Unable to integrate function obtained from algebraic solver

Hi there, I’m not being able to use Stan to fit a model where I have an integral of a function which has to be solved numerically, using Stan’s algebraic equation solver, that depends on the data, parameters and derived parameters.

I’ve thought about transforming the problem into a simpler form to show it here, but I’m afraid I miss some possibly relevant technical details, so I’ll show here the problem in it’s full form, and hopefully I’m able to make things clear.


The Model

Starting from the beginning my model has 3 parameters
\theta = \{h, \Omega_m,\Omega_r\},

and one derived parameter
\lambda = \frac{1}{2} + W_0 \left( \frac{\Omega_m + \Omega_r}{2e^{1/2}} \right).

My model tries to replicate something called the gravitational wave luminosity distance, given by d_{GW}(z), where z is the independent variable, which we call redshift.
The model states that
d_{GW}(z) = \sqrt{\frac{1-\lambda}{1-\lambda/E^2(z)}} e^{\frac{\lambda}{2} \frac{E^2(z) - 1}{E^2(z)}} \frac{3(1+z)}{h} \int_0^z \frac{1}{E(x)} dx,

where E(z) is a function which has to be solved numerically from the following equation
( E^2(z) - 2 \lambda) e^{\lambda/E^2(z)} = \Omega_m (1 + z)^3 + \Omega_r (1 + z)^4.

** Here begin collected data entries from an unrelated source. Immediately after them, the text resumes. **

Simulation summary

- Al3AsPSb (Imm2): GGA-PBEsol (remark: doubtful) average high-frequency dielectric constant 10.20, zero-frequency electronic refractive index (directional average) 3.193
- beta-tungsten monoboride: optB88-vdW density of states within about 0.2 eV of the Fermi energy 0.402 states/eV per atom, Fermi-surface average of v_F 6.627 10⁵ m/s
- Cd2K2SnTe4 (C2/m): r2SCAN meta-GGA formation enthalpy -0.75 eV per atom
- As5In4Sb (Imm2): HSE06 hybrid DFT calculated energy band gap 0.40 eV
- BrCl5Cs2Po (I4mm), +1% (100) biaxial strain: DFT-LDA E_strained − E_unstrained 0.635 meV per atom, average in-plane stress (σ_xx + σ_yy)/2 (tensile > 0) 0.334 GPa
- B2GaInN4 (I-42m), -1.6% [001] uniaxial strain: r2SCAN meta-GGA a 4.109 angstrom, cell parameter along the c axis 8.693 angstrom, calculated density 5.933 g cm⁻³, average nearest-neighbor distance 1.748 angstrom, shortest B nearest-neighbour distance 1.666 angstrom, longest B bond length in the first coordination shell 1.666 angstrom
- GaNbO6Sr2 (I4/m): r2SCAN+rVV10 (remark: doubtful: it includes the strain energy of another functional's geometry) formation enthalpy -3.09 eV per atom
- AsGa2Sb (Cm): optB86b-vdW (remark: doubtful: it includes the strain energy of another functional's geometry) energy of mixing ΔE_mix (reference states: GaSb and GaAs, both in space group R-3m) 6.783 meV per atom
- Ga2PSb (C2/m): PET-OMAD-S (machine-learned potential) (remark: doubtful) formation enthalpy -0.04 eV per atom
- As3SY4 (Cmmm): GGA-PBEsol bulk modulus B_0 87 GPa
- Ga2STe2 (Imm2): HSE06 hybrid DFT average volume per atom 29.4 Å³/atom
- WC-type niobium nitride, external pressure of 7.5 GPa: TM average volume per atom 10.6 Å³/atom [expt.: NbN (P-6m2) at ambient pressure: volume = 10.44 Å³/atom (diffraction)]
- kesterite-type CZTSe: r2SCAN meta-GGA a 5.699 angstrom, cell parameter along the c axis 11.38 angstrom, calculated density 5.634 g cm⁻³, average nearest-neighbor distance 2.440 angstrom, shortest Sn nearest-neighbour distance 2.584 angstrom, longest Sn bond length in the first coordination shell 2.584 angstrom [expt.: a = 5.688, c = 11.347 Å (tetragonal, single crystal, grown by Bridgman method), density = 5.62 g/cm³ (tetragonal, experimental)]
- Mo2PdSi3 (Amm2): HSE06 hybrid DFT density of states within about 0.2 eV of the Fermi energy 0.496 states/eV per atom
- Mo3S3Se2Te (P3m1), uniaxially strained by +1.6% along [1-100], zero transverse strain: BEEF-vdW (remark: without LO-TO splitting) highest phonon wavenumber at q = 0 (without LO–TO splitting) 429 cm-1
- Fe2GaY2 (Immm): r2SCAN meta-GGA formation enthalpy -0.15 eV per atom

orthorhombic B₅N₃PAs (Imm2, orthorhombic); r2SCAN meta-GGA; d_max from As to its first coordination shell 1.957 Å
monoclinic silicon monoarsenide, at 3 GPa; r2SCAN+D3(BJ); d_max from As to its first coordination shell 2.385 Å; volume strain ε_V -8.235 %
orthorhombic AlInAsSb (Pmm2, orthorhombic), under biaxial strain of -2.4% in the (100) plane; r2SCAN meta-GGA; d_max from As to its first coordination shell 2.626 Å; perpendicular strain ε_⊥ along the (100) normal 1.677 %
orthorhombic B₂PAs (Pmc2₁, orthorhombic); HSE06 hybrid DFT; d_max from As to its first coordination shell 2.074 Å
orthorhombic Al₄PAs₃ (Amm2, orthorhombic), at 2 GPa; r2SCAN meta-GGA; d_max from As to its first coordination shell 2.441 Å; volume strain ε_V -2.352 %
BiAsSe (C2/m), at 0.5 GPa; r2SCAN+D3(BJ); d_max from As to its first coordination shell 2.452 Å; volume strain ε_V -1.255 %
In4AlGaP2As4 (Cm), -1.5% biaxial strain in the (001) plane; HSE06 hybrid DFT; d_max from As to its first coordination shell 2.626 Å; perpendicular strain ε_⊥ along the (001) normal 0.838 %
Ga3AlPAs3 (Pmm2), +1.5% uniaxial strain along [010]; r2SCAN meta-GGA; d_max from As to its first coordination shell 2.459 Å; mean lateral strain ε_lat -0.340 %
orthorhombic zinc monoarsenide (Pbca, orthorhombic); r2SCAN meta-GGA; d_max from As to its first coordination shell 2.658 Å
Al4P2AsSb (Pmm2); r2SCAN meta-GGA; d_max from As to its first coordination shell 2.462 Å
monoclinic GaIn₃P₃As (Pm, monoclinic), at 6 GPa; HSE06 hybrid DFT; d_max from As to its first coordination shell 2.571 Å; volume strain ε_V -7.063 %
monoclinic molybdenum diarsenide (C2/m, monoclinic), under biaxial strain of -1.6% in the (001) plane; r2SCAN meta-GGA; d_max from As to its first coordination shell 2.910 Å; perpendicular strain ε_⊥ along the (001) normal 1.007 %
BaWAs3 (C2/m), at 4.5 GPa; r2SCAN meta-GGA (remark: doubtful: two programs disagree under PBEsol); d_max from As to its first coordination shell 2.544 Å
monoclinic Al₃GaAs₂PSb (Pm, monoclinic), under biaxial strain of +1% in the (001) plane; HSE06 hybrid DFT; d_max from As to its first coordination shell 2.520 Å; perpendicular strain ε_⊥ along the (001) normal -0.480 %
In5As3SO2 (Pmm2), +0.8% uniaxial strain along [100]; r2SCAN meta-GGA; d_max from As to its first coordination shell 2.660 Å; mean lateral strain ε_lat -0.258 %
orthorhombic Al₅PAsSb₃ (Imm2, orthorhombic), at 1 GPa; r2SCAN meta-GGA; d_max from As to its first coordination shell 2.490 Å; volume strain ε_V -1.487 %
orthorhombic B₄P₂AsSb (Amm2, orthorhombic), at 2.5 GPa; r2SCAN meta-GGA; d_max from As to its first coordination shell 2.097 Å; volume strain ε_V -1.692 %
monoclinic Al₂Sr₃As₄ (C2/c, monoclinic), under biaxial strain of +0.75% in the (100) plane; r2SCAN meta-GGA; d_max from As to its first coordination shell 2.538 Å; perpendicular strain ε_⊥ along the (100) normal -0.484 %
InGa3As4 (Pmm2), +1% biaxial strain in the (010) plane; HSE06 hybrid DFT; d_max from As to its first coordination shell 2.629 Å; perpendicular strain ε_⊥ along the (010) normal -0.528 %
monoclinic CoAsO₄ (C2/m, monoclinic), under biaxial strain of +1.2% in the (100) plane; r2SCAN+D3(BJ); d_max from As to its first coordination shell 1.902 Å; perpendicular strain ε_⊥ along the (100) normal -0.751 %
As2OSeS (P1), -0.8% biaxial strain in the (010) plane; r2SCAN+D3(BJ); d_max from As to its first coordination shell 2.503 Å; perpendicular strain ε_⊥ along the (010) normal 0.287 %
orthorhombic Sc₃La₂P₄As (Imm2, orthorhombic), under biaxial strain of +0.8% in the (010) plane; r2SCAN meta-GGA; d_max from As to its first coordination shell 3.004 Å; perpendicular strain ε_⊥ along the (010) normal -0.331 %
orthorhombic Al₃InPAs₃ (Pmm2, orthorhombic), at 4 GPa; r2SCAN meta-GGA; d_max from As to its first coordination shell 2.565 Å; volume strain ε_V -4.729 %
monoclinic niobium diarsenide (C2/m, monoclinic), under biaxial strain of +0.5% in the (001) plane; r2SCAN meta-GGA; d_max from As to its first coordination shell 3.078 Å; perpendicular strain ε_⊥ along the (001) normal -0.277 %
monoclinic AlGa₃NAs₃ (Pm, monoclinic), under biaxial strain of +0.5% in the (001) plane; r2SCAN meta-GGA; d_max from As to its first coordination shell 2.559 Å; perpendicular strain ε_⊥ along the (001) normal -0.280 %
monoclinic Cu₃AsTe₂Se₂ (C2, monoclinic), +2% uniaxial deformation along [001]; r2SCAN meta-GGA; d_max from As to its first coordination shell 2.672 Å; mean lateral strain ε_lat -0.759 %
orthorhombic CuNa₂As (Cmcm, orthorhombic), +2% uniaxial deformation along [001]; HSE06 hybrid DFT; d_max from As to its first coordination shell 2.338 Å; mean lateral strain ε_lat -0.508 %
orthorhombic ZnCaSrAs₂ (Cmc2₁, orthorhombic); HSE06 hybrid DFT; d_max from As to its first coordination shell 3.202 Å
orthorhombic trifluoroarsine (Pna2₁, orthorhombic), at 1.5 GPa; r2SCAN+D3(BJ); d_max from As to its first coordination shell 1.756 Å; volume strain ε_V -8.122 %
orthorhombic Al₂InAs₃ (Imm2, orthorhombic), under biaxial strain of -3.6% in the (001) plane; r2SCAN meta-GGA; d_max from As to its first coordination shell 2.614 Å; perpendicular strain ε_⊥ along the (001) normal 3.481 %
orthorhombic Ga₃InSb₃As (Pmm2, orthorhombic); r2SCAN meta-GGA; d_max from As to its first coordination shell 2.550 Å
MgCdGe2P3As (P1); r2SCAN meta-GGA; d_max from As to its first coordination shell 2.646 Å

Observations then provide me with the redshift z for each event, it’s gravitational wave luminosity distance d_{GW}(z) and an error associated with that measurement \sigma(z).


Implementation in Stan

The data block is quite simple, and is given by

data {
  int N1;
  array[N1] real redshift;
  array[N1] real luminosity_distance;
  array[N1] real error;
}

The parameter block is quite simple as well, as I simply have to declare each of the three parameters, with the corresponding constrains

parameters {
  real<lower=0> h;
  real<lower=0,upper=1> Omega_m;
  real<lower=0,upper=1> Omega_r;
}

Assuming a Gaussian likelihood and wide Gaussian priors we have the following model block, where dGW is d_{GW}(z) given by the equation shown before

model {
  h ~ normal(0.7, 10);
  Omega_m ~ normal(0.284, 10);

  luminosity_distance ~ normal(dGW, error);
}

My problems now start in the transformed parameters block. My sequence is as follows:

  1. Compute the value of \lambda directly from \theta;
  2. Compute the value of E(z) at each redshift given by the dataset (in the code redshift[i]);
  3. Integrate 1/E(z) from 0 to redshift[i];
  4. Compute the final result for d_{GW}(z).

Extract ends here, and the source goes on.